AGL is turning to the Internet of Things to monitor "new energy" systems in homes that use solar and battery storage technology.
Speaking at the recent CeBIT Australia conference in Sydney – of which IoT Hub attended as a media sponsor – AGL New Energy’s head of technology innovation Paul Fox said IoT could also help on hot water, air conditioning and other heating and cooling services.
“As you could imagine, all of these distributed energy resources could be made smart with the addition of IoT, and you can enable them to work together better,” Fox explained.
In the future, such "new energy" systems could also be interconnected with smart meters.
“It’s really about putting the customer at the centre of the distributed energy revolution," Fox said.
"If you put the customer at the centre, you’ve got to know what the customer wants. In broad terms, they want choice, more independence, comfort, convenience and control.”
IoT-enabled solar energy
Increased awareness of energy use due to rising electricity prices and the rise in solar systems has created customer demand for greater visibility and control.
“All of [AGL’s] solar systems that we install now are IoT-enabled for energy monitoring purposes,” Fox said.
Current generation systems allow data delivery only to occur in one direction - from the customer to AGL.
But Fox said future technology improvements may allow AGL to, for example, push settings to inverters in solar installations.
AGL also recently invested in a Sydney-based company called Solar Analytics which analyses solar panel efficiency data from AGL’s solar systems.
Fox said that this data can then be used to compare the actual energy generated by a solar installation with what should have been created.
A significant discrepancy between these two figures could indicate one of 12 potential faults requiring onsite repair or remote troubleshooting.
The data has also been integrated into an AGL app that provides an at-a-glance view of system efficiency and operation.
The emergence of home batteries
Fox said that increasing interest in battery power for the home led to AGL’s decision to enter this growing market.
Over the past year, home battery storage systems generally have increased in popularity, driven by the likes of Tesla and Redflow.
“Every single one of [AGL’s] batteries has a computer and sensors on board for metrology purposes,” Fox said.
“AGL over-instruments them now because we’re trying to collect data about how they operate.”
Fox said the level of control that AGL has over its deployed battery fleet meant the company can remotely instruct the batteries to feed power back into the grid, reducing stress on the grid during periods of heavy power usage.
He said that AGL invested in a US company called Sunverge, which is one supplier of batteries to AGL and also has management software.
One of the more novel uses for IoT that Fox described is the ability for AGL to manage the settings on smart air-conditioning units deployed by the company to reduce the load on the grid without compromising the required comfort of a household’s occupants.

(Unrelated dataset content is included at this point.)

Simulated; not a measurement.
{"formula": "Rb2PH", "space_group": "Pnma", "property": "relaxed structure and formation energy", "method": {"name": "r²SCAN+rVV10", "program": "dft"}, "notes": ["A learned potential took the relaxation's first steps, and DFT finished it. No distortion of lower symmetry was looked for, except any that an order of spins or orbitals brings, so the crystal may be unstable against one.", "The hull is built from a list of measured and predicted phases of these elements, in the same method. Most of those were relaxed by a learned potential and then loosely by DFT, which in a few left the potential's cell as it was.", "The formation energy leaves out zero-point energy, which matters with so much hydrogen.", "The formation energy is relative to bcc Rb, black P (measured enthalpies usually start from red P or else from white P, which lies higher) and H₂ molecules.", "Our list of phases has no other structure of this formula, so none was compared.", "The gap in r²SCAN+rVV10 is typically 20 to 30% too narrow, by our tests."], "structure": {"cell": {"a": 11.372, "b": 8.286, "c": 5.634}, "sites": [["Rb", "8d", 0.1239, -0.0013, 0.2343], ["P", "4c", 0.1255, 0.25, 0.7343], ["H", "4c", 0.2139, 0.25, 0.9178]], "relaxed_in": "r²SCAN+rVV10", "before_relaxation": {"source": "a guess, made by putting other elements into another crystal's structure, and relaxing or resizing it with learned potentials", "space_group": "Pnma", "cell": {"a": 11.342, "b": 8.304, "c": 5.679}, "sites": [["Rb", "8d", 0.1238, 0.0006, 0.2362], ["P", "4c", 0.1266, 0.25, 0.7378], ["H", "4c", 0.2185, 0.25, 0.9151]]}}, "values": {"formation_energy_eV_per_atom": -0.44, "energy_above_hull_meV_per_atom": 0, "cohesive_energy_eV_per_atom": 2.33, "band_gap_eV": 1.36, "gap_is_direct": false, "least_direct_gap_eV": 1.38, "density_g_per_cm3": 2.54, "volume_Å3_per_atom": 33.18, "magnetic_order": "none", "dimensions_of_bonding": 3, "is_polar": false, "nearest_neighbours_Å": {"P–H": 1.44, "Rb–H": 2.93}, "neighbours": {"Rb": "2 H at 2.93 and 2.95 Å (119° apart) and 4 P (2 at 3.50, 1 at 3.51 and 1 at 3.52 Å)", "P": "1 H at 1.44 Å and 8 Rb (4 at 3.50, 2 at 3.51 and 2 at 3.52 Å)", "H": "1 P at 1.44 Å and 4 Rb (2 at 2.93 and 2 at 2.95 Å)"}, "shortest_distances_of_other_pairs_Å": {"Rb–Rb": 3.86}, "lowest_mixture_of_other_formulas": [{"formula": "Rb5P4", "space_group": "C2/m", "share_of_atoms": 0.5, "formation_energy_eV_per_atom": -0.521, "structure_is_by_analogy": true}, {"formula": "RbH", "space_group": "Fm-3m", "share_of_atoms": 0.389, "formation_energy_eV_per_atom": -0.279, "structure_is_from": "the Materials Project"}, {"formula": "RbPH2", "space_group": "C2/c", "share_of_atoms": 0.111, "formation_energy_eV_per_atom": -0.359, "structure_is_from": "Alexandria"}], "energy_above_that_mixture_meV_per_atom": -31}, "notes_on_the_results": {"notes": ["The relaxed crystal is itself among the listed phases, one built by analogy with a form of Rb₂SbH.", "No moments survive from a start with parallel spins.", "The band gap is indirect, from the zone-boundary point k = (0, 0, 0.5) to Γ. The least direct gap lies at Γ. Here k is in the reciprocal axes of the conventional cell."], "on_the_method": {"known_error": "On compounds with a large volume per atom in our tests, it missed measured formation enthalpies by 0.06 eV per atom and volumes by 1.7% on average. Its competing phases and elements may have used any of our builds. Put on one zero, their energies agreed within 0.13 meV per atom in nine of ten, but about one magnetic run in fifty ended in another state."}}, "run_times": {"relaxation_and_ground_state": ["The learned potential PET-MAD, first guess at the structure, which DFT may not use (16 atoms): 15 s on 4 vCPUs (AMD EPYC).", "r²SCAN+rVV10 single point (16 atoms, 16 k-points, spin-polarised): 23 s on 4 vCPUs (Intel Xeon).", "r²SCAN+rVV10 single point (16 atoms, 80 k-points): 6 s on 16 vCPUs (Intel Xeon).", "r²SCAN+rVV10 relaxation (16 atoms, 16 k-points, 5 steps): 11 s on 16 vCPUs (Intel Xeon).", "r²SCAN+rVV10 single point with band energies (16 atoms, 16 k-points, bands at 43 k-points): 7 s on 16 vCPUs (AMD EPYC).", "r²SCAN+rVV10 single point with band energies (16 atoms, 16 k-points, bands at 9 k-points): 13 s on 4 vCPUs (Intel Xeon).", "Together these used 9.8 vCPU-minutes."]}}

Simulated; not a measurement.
{"formula": "Ba2Co2F11", "space_group": "P3_2", "property": "refractive index and optical absorption", "method": {"name": "r²SCAN+U by independent particles, moved to HSE06's gap, without excitons, local fields, phonons or spin–orbit coupling", "program": "dft", "known_error": "We have no test on magnets, and in our tests on 54 other crystals with direct gaps over 1.2 eV, it missed the refractive index measured below the gap by 3% on average."}, "notes": ["In a magnet one shift for all transitions is crude, and those within an ion's own shell, which colour many such crystals, are missing.", "The onsets share the error of HSE06's gap. In our tests on 44 magnetic insulators of 3d metals, HSE06 missed the measured gap, mostly an edge of absorption, by 0.7 eV on average, and was usually too wide.", "The remaining notes are on the crystal's structure and ground state.", "In our tests on five chlorides and bromides, the gap in r²SCAN with a U was up to 1.5 eV too narrow. We have tested no fluoride, whose gap may be several eV too narrow.", "r²SCAN+U can choose the wrong magnetic order, or give one to a crystal that really has none."], "caution": "The crystal's structure or ground state is in some doubt; see the notes after the results.", "values": {"refractive_index_at_long_wavelengths": 1.57, "electronic_permittivity": 2.46, "refractive_index_at_589_nm": 1.6, "refractive_index_at_589_nm_by_polarisation": {"across c": 1.58, "along c": 1.63}, "birefringence_at_long_wavelengths": 0.046, "birefringence_at_589_nm": 0.056, "abbe_number": 29, "onset_of_direct_absorption_at_1_per_μm_eV": 4.01, "onset_above_band_gap_eV": 0.01, "onset_of_direct_absorption_at_10_per_μm_eV": 4.88, "direct_absorption_at_589_nm_per_μm": 0, "efficiency_of_an_ideal_solar_cell_0.5_μm_thick_by_direct_absorption_percent": 0.0}, "structure": {"cell": {"a": 7.5, "c": 14.23}, "sites": [["Ba", "3a", 0.0215, 0.2261, 0], ["Ba", "3a", 0.496, 0.1677, 0.8293], ["Co", "3a", -0.0043, 0.7168, 0.9529], ["Co", "3a", 0.0828, 0.5348, 0.7715], ["F", "3a", -0.0192, 0.5491, 0.6524], ["F", "3a", 0.0382, 0.6126, 0.2356], ["F", "3a", 0.0196, 0.1412, 0.5623], ["F", "3a", 0.1647, 0.7908, 0.0657], ["F", "3a", 0.1697, 0.6171, 0.9113], ["F", "3a", 0.1983, 0.0302, 0.6791], ["F", "3a", 0.2273, 0.5494, 0.4232], ["F", "3a", 0.3843, 0.1003, 0.1648], ["F", "3a", 0.4003, 0.2931, 1.0175], ["F", "3a", 0.3831, 0.26, 0.4899], ["F", "3a", 0.553, 0.3862, 0.6728]], "relaxed_in": "r²SCAN+U (U = 2.3 eV on Co)", "starting_structure": "a calculated one from the Materials Project"}, "ground_state": {"method": "r²SCAN+U", "program": "dft", "energy_above_hull_meV_per_atom": 137, "magnetic_order": "ferrimagnetic"}, "notes_on_the_results": {"notes": ["Every transition is moved up by 1.84 eV, which makes the least direct gap 4.01 eV, as in HSE06. That is also its band gap, to within 0.02 eV.", "The transition across r²SCAN+U's least direct gap, at Γ, is weak: its Kane energy 2|p|²/m is 0.01 eV, as a mean over polarisations. That is summed over the 3 transitions within about 0.03 eV of the lowest. No transition at that point up to 3.0 eV higher has a mean Kane energy of 1 eV.", "Up to 11 eV, the mean ε₂, smoothed by 0.1 eV, has peaks of 1.9 at 5.2 eV, 1.4 at 7.8 eV and 0.63 at 9.0 eV.", "The remaining notes are on the crystal's structure and ground state.", "The crystal's relaxation moved far from the starting structure.", "Another structure of this formula, one from the Materials Project in space group P3_2 too but with its atoms arranged differently, lies 31 meV per atom below the crystal."]}, "run_times": {"this_property": ["HSE06 single point with band energies (45 atoms, 12 k-points, bands at 4 k-points, spin-polarised): 2.9 min on 32 vCPUs (AMD EPYC).", "r²SCAN+U single point with independent-particle optics (45 atoms, 72 k-points, 401 bands, k·p interpolation between the k-points, spin-polarised): 3.7 min on 16 vCPUs (AMD EPYC).", "r²SCAN+U single point with independent-particle optics (45 atoms, 72 k-points, 1 k-point for the optics, 126 empty bands, spin-polarised): 6.8 min on 16 vCPUs (AMD EPYC).", "Together these used 4.4 vCPU-hours."]}}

Fox added that this doesn’t mean that AGL is switching off air conditioners on the hottest days purely to “save the grid”.
“AGL adjusts the temperature set point, and most people don’t notice; in fact, our customer satisfaction for this particular product is very high because most people don’t notice the change in set point,” he said.
He said that customers felt a sense of satisfaction knowing that they were contributing back to the network. Customers received a discount when their air conditioning units were throttled.
Fox added that the data gathered from air conditioning use could also indicate inefficient insulation in a given household.
This allows AGL to engage with the customer to discuss strategies to improve their insulation and therefore reduce electricity costs associated with heating and cooling.